How to match two different matrices

2 views (last 30 days)
Mohamed Nedal
Mohamed Nedal on 17 Jul 2018
Commented: jonas on 19 Jul 2018
Hello, I have two matrices of different lengths and this is what the scenario looks like ..
x = [...];
y = [...];
size(x) = 5800 * 16
size(y) = 450 * 14
% X & Y have dates & times in the first six columns in this form:
% year, month, day, hour, minute, second
% Each column represents a variable
% Each row represents a data sample
% A model to predict a variable in (X) after some time
...
X_time + some_time = predicted_time; % in hours
% "X_time" is the time of (X)
% "Y_time" is the time of (Y)
% Match that predicted time with the time of (Y) within a range of +/- 11 hours
for i = 1:length(x)
for j = 1:length(y)
if (predicted_time >= Y_time-11) && (Y_time+11 >= predicted_time) is True
MATCHED = [x(i,:) y(j,:) predicted_time];
end
end
end
Please, I want to know how to make this work as I tried a lot but it didn't work properly.
  10 Comments
jonas
jonas on 17 Jul 2018
Edited: jonas on 17 Jul 2018
So, what you need to do is:
  1. Loop through each storm in SET2
  2. Calculate the corresponding time until it reaches the location of SET1
  3. Find the storm that is closest in time to this value
Right?
These are simple steps, and it seems to me that this is almost what Albert Fan proposed some comments ago. If you provide some sample data to work with, I'm sure someone will give you code now that the problem is clearly stated. I guess we also need your model though, unless you can provide the modelled time-slots.
After this discussion, the initial code actually makes some sense :)
Mohamed Nedal
Mohamed Nedal on 17 Jul 2018
@jonas. Yes, I guess as you said I need to loop through each storm in SET1, calculate the corresponding time until it reaches the location of SET2, and finally find the storm in SET2 that is closest in time to that value.
  • Kindly find the attached files. The following is the code I wrote so far but still it doesn't work as it should be. The "matched set" gives zeros.
◇ ◇ ◇ ◇
:: Problem to work on ::
According to the forum thread on matching two matrices, what do the first six columns of X and Y contain? Please answer in one sentence.
◇ ◇ ◇ ◇
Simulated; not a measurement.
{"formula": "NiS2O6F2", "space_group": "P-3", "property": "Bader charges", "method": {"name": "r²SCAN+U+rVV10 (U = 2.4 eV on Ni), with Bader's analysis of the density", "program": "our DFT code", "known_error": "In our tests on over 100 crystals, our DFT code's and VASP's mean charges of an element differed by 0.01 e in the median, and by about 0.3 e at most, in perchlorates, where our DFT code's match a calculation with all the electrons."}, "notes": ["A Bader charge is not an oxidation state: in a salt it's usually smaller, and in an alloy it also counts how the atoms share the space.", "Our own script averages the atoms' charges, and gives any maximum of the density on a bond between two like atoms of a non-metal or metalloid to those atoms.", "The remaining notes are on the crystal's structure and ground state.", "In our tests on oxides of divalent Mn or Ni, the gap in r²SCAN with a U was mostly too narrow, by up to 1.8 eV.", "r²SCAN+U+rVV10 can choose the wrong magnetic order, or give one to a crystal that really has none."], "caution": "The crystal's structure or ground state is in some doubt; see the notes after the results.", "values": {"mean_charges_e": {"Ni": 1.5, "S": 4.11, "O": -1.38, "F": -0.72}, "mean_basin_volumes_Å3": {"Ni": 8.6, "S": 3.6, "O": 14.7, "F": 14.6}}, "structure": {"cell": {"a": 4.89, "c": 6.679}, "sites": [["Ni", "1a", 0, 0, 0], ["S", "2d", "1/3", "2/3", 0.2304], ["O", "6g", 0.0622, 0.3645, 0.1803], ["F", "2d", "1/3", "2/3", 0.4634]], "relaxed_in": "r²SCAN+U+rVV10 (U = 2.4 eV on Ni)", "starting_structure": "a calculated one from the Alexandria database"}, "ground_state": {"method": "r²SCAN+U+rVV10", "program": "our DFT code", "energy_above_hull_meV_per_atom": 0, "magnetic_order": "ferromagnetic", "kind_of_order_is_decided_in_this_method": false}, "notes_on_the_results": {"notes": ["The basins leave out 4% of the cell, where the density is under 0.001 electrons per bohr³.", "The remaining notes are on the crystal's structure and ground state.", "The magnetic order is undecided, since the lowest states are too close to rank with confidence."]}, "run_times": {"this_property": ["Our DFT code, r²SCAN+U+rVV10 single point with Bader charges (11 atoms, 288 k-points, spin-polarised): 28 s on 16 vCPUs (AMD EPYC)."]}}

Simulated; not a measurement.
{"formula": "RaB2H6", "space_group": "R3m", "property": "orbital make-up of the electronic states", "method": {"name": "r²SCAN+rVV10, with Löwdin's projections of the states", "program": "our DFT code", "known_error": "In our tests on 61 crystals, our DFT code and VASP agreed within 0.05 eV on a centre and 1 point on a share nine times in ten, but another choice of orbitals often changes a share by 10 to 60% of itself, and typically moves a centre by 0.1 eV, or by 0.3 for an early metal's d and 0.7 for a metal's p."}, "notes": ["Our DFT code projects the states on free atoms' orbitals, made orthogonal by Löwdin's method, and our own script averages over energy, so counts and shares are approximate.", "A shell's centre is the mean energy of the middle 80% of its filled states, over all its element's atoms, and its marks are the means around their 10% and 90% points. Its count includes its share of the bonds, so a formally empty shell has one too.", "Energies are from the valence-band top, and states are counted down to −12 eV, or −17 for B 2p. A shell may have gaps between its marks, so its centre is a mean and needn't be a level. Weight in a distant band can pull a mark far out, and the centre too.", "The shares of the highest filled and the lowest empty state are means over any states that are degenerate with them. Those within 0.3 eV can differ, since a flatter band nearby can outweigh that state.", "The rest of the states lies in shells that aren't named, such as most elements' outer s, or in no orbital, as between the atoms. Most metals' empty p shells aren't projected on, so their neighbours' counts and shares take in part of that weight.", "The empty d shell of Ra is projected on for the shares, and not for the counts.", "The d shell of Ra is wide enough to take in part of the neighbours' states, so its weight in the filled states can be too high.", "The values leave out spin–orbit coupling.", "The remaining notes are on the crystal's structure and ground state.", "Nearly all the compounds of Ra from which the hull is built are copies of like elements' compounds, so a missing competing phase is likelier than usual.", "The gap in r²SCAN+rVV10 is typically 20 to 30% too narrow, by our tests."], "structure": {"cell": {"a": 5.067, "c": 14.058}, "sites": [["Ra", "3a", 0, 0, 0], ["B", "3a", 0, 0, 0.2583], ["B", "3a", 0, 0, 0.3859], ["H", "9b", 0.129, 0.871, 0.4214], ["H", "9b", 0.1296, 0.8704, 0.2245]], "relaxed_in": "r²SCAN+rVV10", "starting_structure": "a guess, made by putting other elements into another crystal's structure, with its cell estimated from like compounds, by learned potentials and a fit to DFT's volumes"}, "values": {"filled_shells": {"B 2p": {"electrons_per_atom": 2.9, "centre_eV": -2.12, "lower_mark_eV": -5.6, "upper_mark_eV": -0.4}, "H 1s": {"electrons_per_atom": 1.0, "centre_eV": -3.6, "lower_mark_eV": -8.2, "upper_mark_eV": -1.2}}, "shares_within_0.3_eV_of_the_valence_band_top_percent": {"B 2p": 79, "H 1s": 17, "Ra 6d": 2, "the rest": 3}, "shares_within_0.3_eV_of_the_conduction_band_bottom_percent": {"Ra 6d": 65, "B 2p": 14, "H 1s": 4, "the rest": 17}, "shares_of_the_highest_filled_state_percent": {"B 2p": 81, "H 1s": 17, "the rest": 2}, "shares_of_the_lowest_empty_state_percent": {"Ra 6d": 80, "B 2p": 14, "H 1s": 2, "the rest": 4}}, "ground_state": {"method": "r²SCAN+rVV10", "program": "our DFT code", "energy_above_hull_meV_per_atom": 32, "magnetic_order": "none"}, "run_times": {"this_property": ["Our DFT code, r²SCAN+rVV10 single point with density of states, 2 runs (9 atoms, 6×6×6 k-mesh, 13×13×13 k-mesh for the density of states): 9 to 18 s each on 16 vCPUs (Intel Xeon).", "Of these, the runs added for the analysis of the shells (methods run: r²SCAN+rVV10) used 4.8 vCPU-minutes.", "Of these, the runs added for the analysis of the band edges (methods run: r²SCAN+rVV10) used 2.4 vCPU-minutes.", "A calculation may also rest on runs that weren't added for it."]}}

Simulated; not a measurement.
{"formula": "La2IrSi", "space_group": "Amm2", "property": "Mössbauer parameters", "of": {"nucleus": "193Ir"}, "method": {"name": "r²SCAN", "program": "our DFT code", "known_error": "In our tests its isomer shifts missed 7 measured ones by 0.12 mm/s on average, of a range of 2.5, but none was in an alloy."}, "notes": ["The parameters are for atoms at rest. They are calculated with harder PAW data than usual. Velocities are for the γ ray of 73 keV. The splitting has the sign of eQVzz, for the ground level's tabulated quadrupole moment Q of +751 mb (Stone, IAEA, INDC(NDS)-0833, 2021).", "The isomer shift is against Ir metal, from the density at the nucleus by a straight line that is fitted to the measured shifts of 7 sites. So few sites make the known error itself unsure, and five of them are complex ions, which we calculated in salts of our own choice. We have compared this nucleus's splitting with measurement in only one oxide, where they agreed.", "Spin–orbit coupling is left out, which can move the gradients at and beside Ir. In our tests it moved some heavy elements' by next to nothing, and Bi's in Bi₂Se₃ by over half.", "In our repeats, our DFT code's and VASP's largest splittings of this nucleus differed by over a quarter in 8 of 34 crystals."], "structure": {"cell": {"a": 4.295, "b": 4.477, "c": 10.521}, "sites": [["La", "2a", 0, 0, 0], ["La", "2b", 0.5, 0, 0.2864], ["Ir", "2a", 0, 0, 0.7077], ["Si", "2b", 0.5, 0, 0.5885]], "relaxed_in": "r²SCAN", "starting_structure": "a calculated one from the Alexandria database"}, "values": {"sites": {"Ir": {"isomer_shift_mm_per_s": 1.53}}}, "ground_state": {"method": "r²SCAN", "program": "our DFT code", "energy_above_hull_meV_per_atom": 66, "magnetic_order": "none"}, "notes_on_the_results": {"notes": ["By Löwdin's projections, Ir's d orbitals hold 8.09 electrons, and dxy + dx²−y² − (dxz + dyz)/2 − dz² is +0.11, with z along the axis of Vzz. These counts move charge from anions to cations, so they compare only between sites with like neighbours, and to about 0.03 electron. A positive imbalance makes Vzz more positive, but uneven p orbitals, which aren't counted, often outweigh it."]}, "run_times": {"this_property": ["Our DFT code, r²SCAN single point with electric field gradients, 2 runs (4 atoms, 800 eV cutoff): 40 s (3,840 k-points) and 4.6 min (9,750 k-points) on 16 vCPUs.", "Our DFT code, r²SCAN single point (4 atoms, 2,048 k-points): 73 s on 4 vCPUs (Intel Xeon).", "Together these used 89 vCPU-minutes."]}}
◇ ◇ ◇ ◇
:: Answer space ::
The first six columns contain dates and times in the form year, month, day, hour, minute, second.